Nonetheless, when products like food, drink, entertainment and others are exchanged across cultures, these products have to face multifaceted issues connecting to local culture. Cultural imperialism fails to comprehend the multiplicities of cultural life in the Western world. Let’s assume that the Western world is identical and standardised whereas the cultural products of France, Britain, Canada and other countries are inimitable. Soap operas aired on television, like the Eastenders and Coronation Street exhibit a connection that identifies a certain society but cannot reflect other countries across the world. Despite the fact that this thesis distinguishes Americanisation it ignores other elements that are not submissive to the trends of Americanisation and Westernization. Consider that the Canadian Broadcasting industry neglects to search for the invasion of American television programmes, or the way the French government has sought to restrict the import of American films and television programmes. The economies in the Pacific- basin that follow capitalist trends are now supporting authoritarian trends so we know that the Western and capitalist values are not the same.

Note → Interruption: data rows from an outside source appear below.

Computed values

LiTlCl2 (space group Cmcm); DFT (r2SCAN); ⟨ε∞⟩: 3.420; long-wavelength index of refraction (isotropic average): 1.849
ScAg3As2O8 (space group C2/m); DFT (PBEsol) (remark: doubtful); ⟨ε∞⟩: 4.782; long-wavelength index of refraction (isotropic average): 2.187
BeZn4Se2Te3 (space group Cm), P = 1 GPa; DFT (PBEsol) (remark: doubtful); ⟨ε∞⟩: 8.204; long-wavelength index of refraction (isotropic average): 2.864
Al2Si2SO5 (space group Cm); DFT (PBEsol); ⟨ε∞⟩: 3.941; long-wavelength index of refraction (isotropic average): 1.985
KAlSi (space group P6_3/mmc); DFT (PBEsol) (remark: doubtful); ⟨ε∞⟩: 14.49; long-wavelength index of refraction (isotropic average): 3.806
ordered RbBr0.75I0.25 (space group Cmmm); DFT (PBEsol); ⟨ε∞⟩: 2.665; long-wavelength index of refraction (isotropic average): 1.632
Ba3SeTe2 (space group Immm); DFT (r2SCAN); ⟨ε∞⟩: 5.153; long-wavelength index of refraction (isotropic average): 2.270
Cd2PAt (space group I-42d); DFT (PBEsol) (remark: doubtful); ⟨ε∞⟩: 8.638; long-wavelength index of refraction (isotropic average): 2.939
LiCdBO3 (space group P-1); r²SCAN+D3(BJ)-ATM; ⟨ε∞⟩: 3.118; long-wavelength index of refraction (isotropic average): 1.766
K2NaAu3C6 (space group C2/m); EV93; ⟨ε∞⟩: 3.997; long-wavelength index of refraction (isotropic average): 1.999
BaS2 (space group I4/mmm); DFT (PBEsol) (remark: doubtful); ⟨ε∞⟩: 5.096; long-wavelength index of refraction (isotropic average): 2.257
MgCd5S6 (space group Cm), -2.4% biaxial strain in the (010) plane; DFT (PBEsol) (remark: doubtful); ⟨ε∞⟩: 5.879; long-wavelength index of refraction (isotropic average): 2.425
Au2ZnSiS2Te2 (space group C2); DFT (PBEsol) (remark: doubtful); ⟨ε∞⟩: 10.37; long-wavelength index of refraction (isotropic average): 3.219
LaSeF (space group P-6m2); DFT (r2SCAN); ⟨ε∞⟩: 5.805; long-wavelength index of refraction (isotropic average): 2.409
K4AuICl2 (space group P2/m); SOGGA; ⟨ε∞⟩: 2.930; long-wavelength index of refraction (isotropic average): 1.712
Sc2ZnGeN4 (space group I-4), +0.8% (110) biaxial strain; r²SCAN+D3(BJ)-ATM; ⟨ε∞⟩: 6.083; long-wavelength index of refraction (isotropic average): 2.466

The trend of hybridisation is stimulated by economic development. With the example of McDonalds opening up in India we know that transnational corporations have to be considerate about local cultures. This does not mean that transnational corporations do not try to endorse Western and/or American values; in fact they promote the concept of streamlining and calculability. In the example of McDonalds the level of time and effort needed to make a want become a satisfaction is reduced. It promotes the commodification, normalization of products, deskilling, calculability, planning, costing, customer control, limiting consumer choice, etc. We may say that whenever a cultural exchange takes place cultural values are also exchanged. We may also say that since the West, the USA or advanced capitalist societies are mostly at the sending end of this exchange their values are transferred to other cultures. But this may not be entirely true since Indian, Chinese, Thai and other foods and garments and other cultural products are also becoming famous in the Western world. However, such cultural exchanges are grounded on the Western neo-classical approach that promotes free trade, competition and much more.
On the grand level, the cultural imperialism thesis is to a certain extent useful when it comes to enlightening cultural connections in economic jurisdiction, but somehow it neglects other elements of global relations.